TEXT EXCERPT:

########################################

As an Element, root has a tag and a dictionary of attributes:
>>> root.tag
'data'
>>> root.attrib
{}
It also has children nodes over which we can iterate:
>>> for child in root:
... print(child.tag, child.attrib)
...
country {'name': 'Liechtenstein'}
country {'name': 'Singapore'}
country {'name': 'Panama'}
Children are nested, and we can access specific child nodes by index:
>>> root[0][1].text
'2008'
備註
Not all elements of the XML input will end up as elements of the
parsed tree. Currently, this module skips over any XML comments,
processing instructions, and document type declarations in the
input. Nevertheless, trees built using this module's API rather
than parsing from XML text can have comments and processing
instructions in them; they will be included when generating XML
output. A document type declaration may be accessed by passing a
custom TreeBuilder instance to the XMLParser
constructor.
Pull API for non-blocking parsing¶
Most parsing functions provided by this module require the whole document
to be read at once before returning any result. It is possible to use an
XMLParser and feed data into it incrementally, but it is a push API that
calls methods on a callback target, which is too low-level and inconvenient for
most needs. Sometimes what the user really wants is to be able to parse XML
incrementally, without blocking operations, while enjoying the convenience of
fully constructed Element objects.
The most powerful tool for doing this is XMLPullParser. It does not
require a blocking read to obtain the XML data, and is instead fed with data
incrementally with XMLPullParser.feed() calls. To get the parsed XML
elements, call XMLPullParser.read_events(). Here is an example:
>>> parser = ET.XMLPullParser(['start', 'end'])
>>> parser.feed('<mytag>sometext')
>>> list(parser.read_events())
[('start', <Element 'mytag' at 0x7fa66db2be58>)]
>>> parser.feed(' more text</mytag>')
>>> for event, elem in parser.read_events():
... print(event)
... print(elem.tag, 'text=', elem.text)
...
end
mytag text= sometext more text
The obvious use case is applications that operate in a non-blocking fashion where the XML data is being received from a socket or read incrementally from some storage device. In such cases, blocking reads are unacceptable.
Because it's so flexible, XMLPullParser can be inconvenient to use for
simpler use-cases. If you don't mind your application blocking on reading XML
data but would still like to have incremental parsing capabilities, take a look
at iterparse(). It can be useful when you're reading a large XML document
and don't want to hold it wholly in memory.
Where immediate feedback through events is wanted, calling method
XMLPullParser.flush() can help reduce delay;
please make sure to study the related security notes.
Finding interesting elements¶
Element has some useful methods that help iterate recursively over all
the sub-tree below it (its children, their children, and so on). For example,
Element.iter():
>>> for neighbor in root.iter('neighbor'):
... print(neighbor.attrib)

########################################

TASK REQUIREMENTS:
**1)** Name the kinds of XML input that, according to the XML parsing excerpt, the module currently skips over when parsing.
**2)** In the XML parsing excerpt, which method do you call to get the parsed XML elements from an XMLPullParser?
**3)** For each statement, say whether it agrees with the XML parsing excerpt, and quote the words that decide it.
(a) XMLPullParser requires a blocking read to obtain the XML data.
(b) iterparse() can help when reading a large XML document that you don't want to hold wholly in memory.
(c) Calling XMLPullParser.flush() can help reduce delay.

SOURCE DATA:
########################################

| Crystal | Space group | Case | Method | Result |
|---|---|---|---|---|
| PdPtH6 | R-3, #148 | - | rev-vdW-DF2 | density of states within about 0.2 eV of the Fermi level 0.135 states/eV per atom |
| Pd4InGaAl4 | C2/m, #12 | 9 GPa | MACE-MPA-0 (machine-learned potential) | volume 16.0 Å³/atom |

########################################

ANSWERS TO EACH TASK:
**1)** XML comments, processing instructions, and document type declarations.

**2)** XMLPullParser.read_events()

**3)**
(a) No: "It does not require a blocking read to obtain the XML data"
(b) Yes: "It can be useful when you're reading a large XML document and don't want to hold it wholly in memory."
(c) Yes: "calling method XMLPullParser.flush() can help reduce delay"